▶ _What you are asked to do_
Please read the records below and return each line holding the string "Volume".

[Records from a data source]
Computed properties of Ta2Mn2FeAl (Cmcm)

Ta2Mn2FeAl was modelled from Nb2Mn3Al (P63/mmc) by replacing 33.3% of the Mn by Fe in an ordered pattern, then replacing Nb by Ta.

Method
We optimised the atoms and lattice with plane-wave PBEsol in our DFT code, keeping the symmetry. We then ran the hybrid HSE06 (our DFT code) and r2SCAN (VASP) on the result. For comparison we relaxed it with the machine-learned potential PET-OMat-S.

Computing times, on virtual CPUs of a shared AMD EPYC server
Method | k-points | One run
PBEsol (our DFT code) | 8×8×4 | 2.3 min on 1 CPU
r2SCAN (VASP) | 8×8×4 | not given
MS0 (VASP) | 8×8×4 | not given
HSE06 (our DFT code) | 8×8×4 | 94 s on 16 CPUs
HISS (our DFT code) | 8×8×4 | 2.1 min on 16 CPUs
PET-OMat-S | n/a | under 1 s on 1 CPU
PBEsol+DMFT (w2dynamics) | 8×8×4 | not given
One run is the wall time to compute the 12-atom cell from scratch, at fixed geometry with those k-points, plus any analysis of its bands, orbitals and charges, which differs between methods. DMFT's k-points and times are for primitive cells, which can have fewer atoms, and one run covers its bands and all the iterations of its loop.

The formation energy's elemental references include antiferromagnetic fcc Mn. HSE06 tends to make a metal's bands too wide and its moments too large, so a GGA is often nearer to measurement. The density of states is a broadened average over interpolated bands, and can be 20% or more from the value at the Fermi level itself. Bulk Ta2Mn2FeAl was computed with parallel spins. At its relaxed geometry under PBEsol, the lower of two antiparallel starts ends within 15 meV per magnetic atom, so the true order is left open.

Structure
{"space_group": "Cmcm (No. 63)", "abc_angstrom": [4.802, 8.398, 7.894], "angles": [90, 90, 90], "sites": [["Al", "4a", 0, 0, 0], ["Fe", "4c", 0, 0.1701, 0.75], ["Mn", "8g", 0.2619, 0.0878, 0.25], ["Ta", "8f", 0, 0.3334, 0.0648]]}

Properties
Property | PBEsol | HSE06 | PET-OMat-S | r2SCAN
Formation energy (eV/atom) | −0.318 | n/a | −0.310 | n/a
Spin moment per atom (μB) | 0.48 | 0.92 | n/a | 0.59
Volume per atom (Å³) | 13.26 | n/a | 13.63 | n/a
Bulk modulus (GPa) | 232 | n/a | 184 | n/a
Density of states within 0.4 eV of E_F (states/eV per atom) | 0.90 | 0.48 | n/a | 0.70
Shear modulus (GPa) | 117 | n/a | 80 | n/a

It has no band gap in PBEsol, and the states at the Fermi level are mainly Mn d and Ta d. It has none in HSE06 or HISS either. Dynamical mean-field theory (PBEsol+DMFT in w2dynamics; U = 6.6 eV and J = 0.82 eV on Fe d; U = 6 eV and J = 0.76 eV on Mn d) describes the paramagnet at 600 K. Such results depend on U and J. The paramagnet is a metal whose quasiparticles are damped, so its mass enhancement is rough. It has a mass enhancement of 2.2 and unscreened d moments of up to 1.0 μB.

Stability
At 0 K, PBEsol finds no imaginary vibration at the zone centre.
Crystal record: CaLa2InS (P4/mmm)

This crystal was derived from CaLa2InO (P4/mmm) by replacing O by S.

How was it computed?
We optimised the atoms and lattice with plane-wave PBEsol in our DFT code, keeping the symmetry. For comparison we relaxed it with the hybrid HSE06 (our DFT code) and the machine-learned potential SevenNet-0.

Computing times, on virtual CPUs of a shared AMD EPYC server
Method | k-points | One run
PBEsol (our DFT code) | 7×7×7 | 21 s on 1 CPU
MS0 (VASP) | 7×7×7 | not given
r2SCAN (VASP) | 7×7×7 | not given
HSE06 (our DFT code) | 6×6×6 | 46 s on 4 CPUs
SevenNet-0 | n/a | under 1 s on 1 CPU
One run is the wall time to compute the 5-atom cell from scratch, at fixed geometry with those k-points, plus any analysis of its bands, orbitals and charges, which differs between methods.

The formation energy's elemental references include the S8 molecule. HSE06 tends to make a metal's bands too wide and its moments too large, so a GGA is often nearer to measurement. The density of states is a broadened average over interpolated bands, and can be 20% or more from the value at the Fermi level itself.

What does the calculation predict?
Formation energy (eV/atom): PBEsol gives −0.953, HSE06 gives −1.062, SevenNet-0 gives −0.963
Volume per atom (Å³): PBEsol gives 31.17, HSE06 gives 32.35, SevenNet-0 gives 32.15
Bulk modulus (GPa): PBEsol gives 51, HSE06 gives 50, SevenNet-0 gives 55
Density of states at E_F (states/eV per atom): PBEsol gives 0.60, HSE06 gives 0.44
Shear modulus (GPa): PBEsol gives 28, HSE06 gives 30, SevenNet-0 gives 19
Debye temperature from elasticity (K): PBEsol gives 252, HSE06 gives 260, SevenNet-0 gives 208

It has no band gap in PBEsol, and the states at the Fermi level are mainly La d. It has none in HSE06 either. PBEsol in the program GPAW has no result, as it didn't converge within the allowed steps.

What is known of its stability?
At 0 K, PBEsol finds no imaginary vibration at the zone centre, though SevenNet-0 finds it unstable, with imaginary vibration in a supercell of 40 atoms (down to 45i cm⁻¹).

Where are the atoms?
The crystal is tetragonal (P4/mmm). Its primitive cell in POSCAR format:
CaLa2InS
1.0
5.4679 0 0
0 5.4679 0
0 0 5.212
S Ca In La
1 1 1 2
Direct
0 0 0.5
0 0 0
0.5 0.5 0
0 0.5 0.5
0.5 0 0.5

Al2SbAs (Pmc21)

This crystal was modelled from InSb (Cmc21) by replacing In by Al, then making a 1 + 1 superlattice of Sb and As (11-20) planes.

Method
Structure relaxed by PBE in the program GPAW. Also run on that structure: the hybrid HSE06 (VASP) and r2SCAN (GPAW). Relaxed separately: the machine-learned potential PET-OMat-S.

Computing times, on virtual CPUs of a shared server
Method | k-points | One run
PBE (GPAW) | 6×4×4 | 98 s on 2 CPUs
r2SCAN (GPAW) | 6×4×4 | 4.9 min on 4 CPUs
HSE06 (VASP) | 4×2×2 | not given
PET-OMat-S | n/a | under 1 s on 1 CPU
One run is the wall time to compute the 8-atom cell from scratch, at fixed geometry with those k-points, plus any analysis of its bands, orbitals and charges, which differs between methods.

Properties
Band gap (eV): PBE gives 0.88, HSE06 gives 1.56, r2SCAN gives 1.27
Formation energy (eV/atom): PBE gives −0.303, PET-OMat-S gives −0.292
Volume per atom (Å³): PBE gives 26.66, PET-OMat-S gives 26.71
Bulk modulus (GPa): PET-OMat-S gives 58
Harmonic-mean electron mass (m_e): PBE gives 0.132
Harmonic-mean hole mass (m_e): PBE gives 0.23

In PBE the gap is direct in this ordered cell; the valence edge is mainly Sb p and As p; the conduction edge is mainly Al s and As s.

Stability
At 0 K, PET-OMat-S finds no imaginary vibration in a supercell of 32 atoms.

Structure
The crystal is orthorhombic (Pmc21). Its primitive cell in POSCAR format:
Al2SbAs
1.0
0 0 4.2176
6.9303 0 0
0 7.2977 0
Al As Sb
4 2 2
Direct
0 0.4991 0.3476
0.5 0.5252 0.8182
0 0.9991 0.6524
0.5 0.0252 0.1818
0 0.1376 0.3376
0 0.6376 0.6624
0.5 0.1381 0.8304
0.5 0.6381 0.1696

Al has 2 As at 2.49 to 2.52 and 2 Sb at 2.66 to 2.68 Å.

...

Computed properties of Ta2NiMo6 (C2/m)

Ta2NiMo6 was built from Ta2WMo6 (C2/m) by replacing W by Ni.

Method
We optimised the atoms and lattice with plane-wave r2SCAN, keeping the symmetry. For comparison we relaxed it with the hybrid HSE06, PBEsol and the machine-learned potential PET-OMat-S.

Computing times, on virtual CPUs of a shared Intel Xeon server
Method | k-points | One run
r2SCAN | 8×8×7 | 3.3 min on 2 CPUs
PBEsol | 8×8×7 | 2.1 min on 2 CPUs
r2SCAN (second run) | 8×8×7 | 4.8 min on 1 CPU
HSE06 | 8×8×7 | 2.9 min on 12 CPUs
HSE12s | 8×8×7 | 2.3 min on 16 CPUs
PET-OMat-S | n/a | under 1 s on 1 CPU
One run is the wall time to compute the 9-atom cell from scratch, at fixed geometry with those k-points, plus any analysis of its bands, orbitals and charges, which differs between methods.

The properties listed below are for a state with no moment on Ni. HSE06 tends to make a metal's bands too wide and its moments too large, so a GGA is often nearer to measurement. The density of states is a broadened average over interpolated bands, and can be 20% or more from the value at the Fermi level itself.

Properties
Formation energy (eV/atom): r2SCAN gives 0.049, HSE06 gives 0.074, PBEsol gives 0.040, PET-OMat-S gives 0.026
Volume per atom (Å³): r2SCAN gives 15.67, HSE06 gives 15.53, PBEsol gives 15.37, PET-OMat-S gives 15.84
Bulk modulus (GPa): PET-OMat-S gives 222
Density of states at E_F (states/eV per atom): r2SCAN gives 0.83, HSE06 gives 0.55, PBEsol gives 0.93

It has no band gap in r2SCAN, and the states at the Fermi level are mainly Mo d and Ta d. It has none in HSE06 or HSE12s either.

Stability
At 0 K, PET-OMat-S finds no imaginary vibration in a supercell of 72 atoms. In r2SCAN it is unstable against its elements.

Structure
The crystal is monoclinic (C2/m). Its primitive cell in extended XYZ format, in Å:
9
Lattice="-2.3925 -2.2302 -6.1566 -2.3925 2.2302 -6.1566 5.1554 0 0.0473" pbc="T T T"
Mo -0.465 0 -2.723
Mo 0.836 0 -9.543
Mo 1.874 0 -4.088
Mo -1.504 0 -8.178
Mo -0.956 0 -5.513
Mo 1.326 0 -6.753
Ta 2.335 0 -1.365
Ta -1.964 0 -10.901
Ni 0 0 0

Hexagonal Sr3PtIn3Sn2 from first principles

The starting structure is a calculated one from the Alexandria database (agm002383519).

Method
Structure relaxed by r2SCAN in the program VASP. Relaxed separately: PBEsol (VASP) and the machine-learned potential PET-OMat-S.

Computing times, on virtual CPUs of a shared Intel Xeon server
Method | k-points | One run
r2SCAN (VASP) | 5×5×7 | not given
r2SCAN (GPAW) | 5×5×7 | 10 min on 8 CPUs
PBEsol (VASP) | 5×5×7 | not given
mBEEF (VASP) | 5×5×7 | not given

--

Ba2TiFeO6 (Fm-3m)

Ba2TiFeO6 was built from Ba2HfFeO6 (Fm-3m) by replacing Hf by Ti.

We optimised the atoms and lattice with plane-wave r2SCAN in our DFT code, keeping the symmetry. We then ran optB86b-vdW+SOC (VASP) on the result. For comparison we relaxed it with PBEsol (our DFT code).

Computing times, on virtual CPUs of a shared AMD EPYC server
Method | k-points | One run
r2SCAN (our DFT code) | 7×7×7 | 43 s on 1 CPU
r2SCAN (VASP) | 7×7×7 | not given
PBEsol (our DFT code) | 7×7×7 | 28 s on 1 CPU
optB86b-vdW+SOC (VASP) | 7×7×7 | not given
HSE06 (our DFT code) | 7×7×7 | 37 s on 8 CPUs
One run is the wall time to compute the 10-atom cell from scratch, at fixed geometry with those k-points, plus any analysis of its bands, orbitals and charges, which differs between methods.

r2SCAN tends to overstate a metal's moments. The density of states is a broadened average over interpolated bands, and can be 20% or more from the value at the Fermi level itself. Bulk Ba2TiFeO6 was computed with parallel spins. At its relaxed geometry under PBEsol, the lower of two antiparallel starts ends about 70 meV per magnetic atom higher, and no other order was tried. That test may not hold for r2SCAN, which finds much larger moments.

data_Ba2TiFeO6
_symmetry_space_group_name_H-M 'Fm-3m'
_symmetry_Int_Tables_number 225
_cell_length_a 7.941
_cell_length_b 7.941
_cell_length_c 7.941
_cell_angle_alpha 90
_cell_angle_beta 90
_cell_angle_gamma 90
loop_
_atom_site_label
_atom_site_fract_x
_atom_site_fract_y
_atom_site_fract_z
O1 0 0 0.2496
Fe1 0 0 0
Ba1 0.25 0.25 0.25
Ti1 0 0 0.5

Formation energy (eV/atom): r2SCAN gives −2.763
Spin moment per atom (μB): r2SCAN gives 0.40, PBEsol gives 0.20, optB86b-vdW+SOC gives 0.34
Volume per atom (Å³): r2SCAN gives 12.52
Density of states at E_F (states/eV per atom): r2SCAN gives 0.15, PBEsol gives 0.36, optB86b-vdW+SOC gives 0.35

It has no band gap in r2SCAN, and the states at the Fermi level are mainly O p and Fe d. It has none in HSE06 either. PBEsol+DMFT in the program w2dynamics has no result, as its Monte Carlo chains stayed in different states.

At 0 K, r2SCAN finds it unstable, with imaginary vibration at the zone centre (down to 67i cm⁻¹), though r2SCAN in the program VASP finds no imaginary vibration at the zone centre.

▶ _Output below_
Volume per atom (Å³) | 13.26 | n/a | 13.63 | n/a
Volume per atom (Å³): PBEsol gives 31.17, HSE06 gives 32.35, SevenNet-0 gives 32.15
Volume per atom (Å³): PBE gives 26.66, PET-OMat-S gives 26.71
Volume per atom (Å³): r2SCAN gives 15.67, HSE06 gives 15.53, PBEsol gives 15.37, PET-OMat-S gives 15.84
Volume per atom (Å³): r2SCAN gives 12.52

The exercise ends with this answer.